PASSAGE TO READ:
Constraints (mandatory)

Technical Constraints

  • Must work with conduwuit Matrix homeserver (ops-base used continuwuity, may require compatibility testing)
  • Limited to Python 3.11 for maubot runtime (nixpkgs availability)
  • Instagram bot functionality depends on Instagram API/scraping availability and rate limits
  • Must adapt from ops-base VM-based deployment pattern to ops-jrz1 VPS single-host pattern
  • Dependent on deprecated olm-3.2.16 library for Matrix encryption (known CVEs, acceptable risk documented in ops-base)

Operational Constraints

  • Deployment must not disrupt existing services (Matrix homeserver, Slack bridge, Forgejo)
  • Management interface must be secured (single admin account authentication, localhost-only access)
  • Management interface credentials must be stored in sops-nix encrypted secrets
  • Bot Matrix accounts require registration tokens from homeserver
  • Instagram tokens may require periodic renewal based on Instagram API policies

Resource Constraints

  • Maubot service limited to 512M memory (as per ops-base configuration)
  • Additional database space required for bot state (estimated <100MB initially)
  • Management interface port 29316 must not conflict with existing services

Dependencies (mandatory)

WORK INSTRUCTIONS: According to the constraints list for the maubot deployment, in what form must the management interface credentials be stored?

INFORMATION PROVIDED:
Approximate values from a learned model for materials that may not exist.

We ran ML-r2SCAN on a-Al–Si–La–O–N (27.4 at.% Al, 11.6 at.% Si, 2.5 at.% La, 39.2 at.% O and 19.3 at.% N) (remark: a learned potential made the glass) and found that its predicted band gap including tail states is 3.2 eV.
When a-GaGeAsSeS (atomic ratio Ga:Ge:As:Se:S = 8:6:34:19:33) is calculated with ML-r²SCAN+D3 (remark: a learned potential made the glass), the predicted bandgap without tail states is 1.7 eV.
We ran ML-HSE06 on amorphous As13Ga5Si6Se76 (remark: a learned potential made the glass) and found that its predicted bandgap without tail states is 2.2 eV.
We ran ML-r2SCAN on a-Si–Al–Y–O–N (14.8 at.% Si, 14 at.% Al, 11.2 at.% Y, 45 at.% O and 15 at.% N) (remark: a learned potential made the glass) and found that its predicted band gap including tail states is 3.5 eV.
We ran ML-HSE06 on a-Si–La–O–N (24.1 at.% Si, 12.4 at.% La, 56.5 at.% O and 7 at.% N) (remark: a learned potential made the glass) and found that its predicted band gap including tail states is 4.9 eV.
When a-GeAsS (atomic ratio Ge:As:S = 17:16:67) is calculated with ML-HSE06 (remark: a learned potential made the glass), the predicted bandgap without tail states is 3.0 eV.
When a-GeSiTe (atomic ratio Ge:Si:Te = 10:24:66) is calculated with ML-r²SCAN+D3 (remark: a learned potential made the glass), the predicted bandgap without tail states is 1.2 eV.
We ran ML-r²SCAN+D3 on a-SiAsSe (atomic ratio Si:As:Se = 26:26:48) (remark: a learned potential made the glass) and found that its predicted bandgap without tail states is 2.0 eV.
When a-Sr21.8Si16.4La2.9O58.9 is calculated with ML-HSE06 (remark: a learned potential made the glass), the predicted band gap including tail states is 5.2 eV.
We ran ML-r2SCAN on a-Si–Mg–Lu–O–N (22.6 at.% Si, 10.1 at.% Mg, 9.2 at.% Lu, 36 at.% O and 22.1 at.% N) (remark: a learned potential made the glass) and found that its predicted band gap including tail states is 3.3 eV.
We ran ML-HSE06 on a-Al–Si–O–N (22.2 at.% Al, 17.4 at.% Si, 44.7 at.% O and 15.7 at.% N) (remark: a learned potential made the glass) and found that its predicted band gap including tail states is 4.4 eV.
When amorphous As13Sb13S74 is calculated with ML-r²SCAN+D3 (remark: a learned potential made the glass), the predicted bandgap without tail states is 1.7 eV.
When a-Ga₇As₆S₈₇ is calculated with ML-r²SCAN+D3 (remark: a learned potential made the glass), the predicted bandgap without tail states is 2.0 eV.
When a-La26.2Te10Mg2.3O61.5 is calculated with ML-HSE06 (remark: a learned potential made the glass), the predicted band gap including tail states is 4.1 eV.
We ran ML-HSE06 on amorphous Ge41Si12S40Se7 (remark: a learned potential made the glass) and found that its predicted bandgap without tail states is 2.0 eV.
When amorphous As63Mg37 oxynitride with 40% N is calculated with ML-HSE06 (remark: a learned potential made the glass), the predicted band gap including tail states is 3.4 eV.
When a-Si20La14.7Ti1.1O64.2 is calculated with ML-HSE06 (remark: a learned potential made the glass), the predicted band gap including tail states is 5.4 eV.
When a-GeSeS (atomic ratio Ge:Se:S = 15:20:65) is calculated with ML-HSE06 (remark: a learned potential made the glass), the predicted bandgap without tail states is 3.0 eV.
We ran ML-HSE06 on amorphous Ge24Ga9As8Se19Te40 (remark: a learned potential made the glass) and found that its predicted bandgap without tail states is 1.5 eV.
When amorphous 80SiO₂·16SrO·4TiO₂ is calculated with ML-HSE06 (remark: a learned potential made the glass), the predicted band gap including tail states is 4.8 eV.
We ran ML-r²SCAN+D3 on a-As₃₀Te₁₆Se₃₂S₂₂ (remark: a learned potential made the glass) and found that its predicted bandgap without tail states is 1.5 eV.
When amorphous Ga17Ge12Se71 is calculated with ML-HSE06 (remark: a learned potential made the glass), the predicted bandgap without tail states is 2.1 eV.
When amorphous As22Sb9Se69 is calculated with ML-HSE06 (remark: a learned potential made the glass), the predicted bandgap without tail states is 1.9 eV.
We ran ML-HSE06 on a-GaSbS (atomic ratio Ga:Sb:S = 4:10:86) (remark: a learned potential made the glass) and found that its predicted bandgap without tail states is 2.4 eV.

SOLVED EXERCISE: In sops-nix encrypted secrets.